State Sen. John Proos toured Southwestern Michigan College’s Niles Campus Oct. 2 to learn about the welding and robotics programs. “These are the in-demand careers of the future that students and parents need to know about,” said Proos, R-St. Joseph. “That’s why I introduced Senate Bill 344, so they can have more information for future careers.” S.B. 344 authorizes granting high school diploma “endorsements” to students completing a specified number of science, technology, engineering and math (STEM) courses.

“We have three fulltime welding instructors,” said Dr.
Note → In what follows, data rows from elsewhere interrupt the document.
## Ca2MnPt2 (Immm)
ML-GGA-PBEsol results
shear modulus: 36.4 GPa

## Lu2ZrN3 (P-3m1)
ML-r²SCAN results
shear modulus: 166 GPa

## NbCoNiIn (F-43m)
ML-GGA-PBEsol results
shear modulus: 62 GPa

## ZnIO4F (P2_1)
ML-r²SCAN+rVV10 results
shear modulus: 24.0 GPa

## Dy3AsS2 (C2/m)
ML-r²SCAN results
shear modulus: 58 GPa

## AgAu3Sc4O8 (R-3m)
ML-r²SCAN results
shear modulus: 41.7 GPa

## Cu2BeSiO4 (Pc)
ML-r²SCAN results
shear modulus: 56 GPa

## TiIr7Ga16 (P6_3/mmc)
ML-r²SCAN results
shear modulus: 47.7 GPa

## VN (vanadium mononitride) (Fm-3m)
ML-LDA results
shear modulus: 189 GPa

## ZnF2·4H2O (Pca21)
ML-r²SCAN+rVV10 results
shear modulus: 14.4 GPa

## SrSmInTeS3 (Pnma)
ML-r²SCAN+rVV10 results
shear modulus: 25.9 GPa

## Pt4Cu7 (Cm)
ML-r²SCAN results
shear modulus: 62 GPa

## WFe2Ni5 (I4/mmm)
ML-r²SCAN results
shear modulus: 99 GPa

## Li3Y3HfS8 (R-3m)
ML-r²SCAN results
shear modulus: 29.5 GPa

## Hf4V7Bi2As3 (I4/mcm)
ML-GGA-PBEsol results
shear modulus: 66 GPa

## Mn5Rh6Sb (C2/m)
ML-r²SCAN results
shear modulus: 88 GPa

## Ca3CoFeO6 (C2/c)
ML-r²SCAN+U results
shear modulus: 70 GPa

## AgAuRu2Se5 (Cm)
ML-r²SCAN+rVV10 results
shear modulus: 25.0 GPa

## Rb6Br5 (C2/m)
ML-r²SCAN+rVV10 results
shear modulus: 5.4 GPa

## Na18ZrTiSe6O7 (P-3m1)
ML-r²SCAN+rVV10 results
shear modulus: 25.4 GPa

## Sc5In2Pb2 (Cmce)
ML-r²SCAN results
shear modulus: 34.5 GPa

## La5Co2Sn (I4/mcm)
ML-r²SCAN results
shear modulus: 13.5 GPa

## ScCu3Pd2Au2 (I4/mmm)
ML-r²SCAN results
shear modulus: 49 GPa

## Hg4Te2SeS (P2_1/m)
ML-r²SCAN+rVV10 results
shear modulus: 11.1 GPa

## Fe5Al3Ge2 (Cmcm)
ML-r²SCAN results
shear modulus: 72 GPa

## Pb7Sn8NbTe16 (Cm)
ML-r²SCAN results
shear modulus: 19.1 GPa

## Ti13Rh3 (Amm2)
ML-r²SCAN results
shear modulus: 48.8 GPa

## Tb(HCO2)3 (R3m)
ML-r²SCAN results
shear modulus: 40.5 GPa

## Sr5Ca35In28Ge4 (P4_2/mcm)
ML-r²SCAN results
shear modulus: 24.7 GPa

## LaPd4Si (Cmmm)
ML-LDA results
shear modulus: 54 GPa

## BaCa4LaNb2Si2 (P2_1/m)
ML-r²SCAN results
shear modulus: 16.6 GPa

## BiTi4Te8 (R-3)
ML-r²SCAN+U results
shear modulus: 24.6 GPa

Stacy Horner, dean of the Schools of Business and Advanced Technology.

Welding Professors Allyson Starrett and Ferenc Sefcsik and Robotics Professor Mike McGowan helped Horner show the senator around.

The third, Dan Miles, was teaching at Constantine High School.

“A good number of our students who come throughout the day are high school students from Niles, Buchanan, Edwardsburg and Dowagiac,” Horner said. “They come in through our Academy program with the ISD (Intermediate School District), dual enrollment or Early Middle College.”

“Every business I drive by has a hiring sign,” Proos said. “I met with someone last week who hires 140 percent annually because of the attrition rate.”

“One young gentleman graduated last May and started at $65,000 with his associate degree,” said McGowan, a former controls engineer who showed Proos SMC’s material-handling and welding robots.

“That’s almost as much as I make as a state senator,” Proos replied.

Starrett, who shakes hands with students as they finish projects, incorporates such “soft skills” to “make sure they can stay employed once they get there and are able to move up.”

Proos spoke with two of McGowan’s mechatronics students, Alexander Smith of Berrien Springs, who is interested in working with musical organs, and Kristian Lentine from Mishawaka, who is employed fulltime by BPI Equipment in Granger.

In addition to the welding program’s growth, “Our automotive program also doubled this year,” Horner said. “Two construction students — both females — got Mike Rowe scholarships, one for $7,000, which goes a long way at a community college. Our trades programs are definitely doing well.”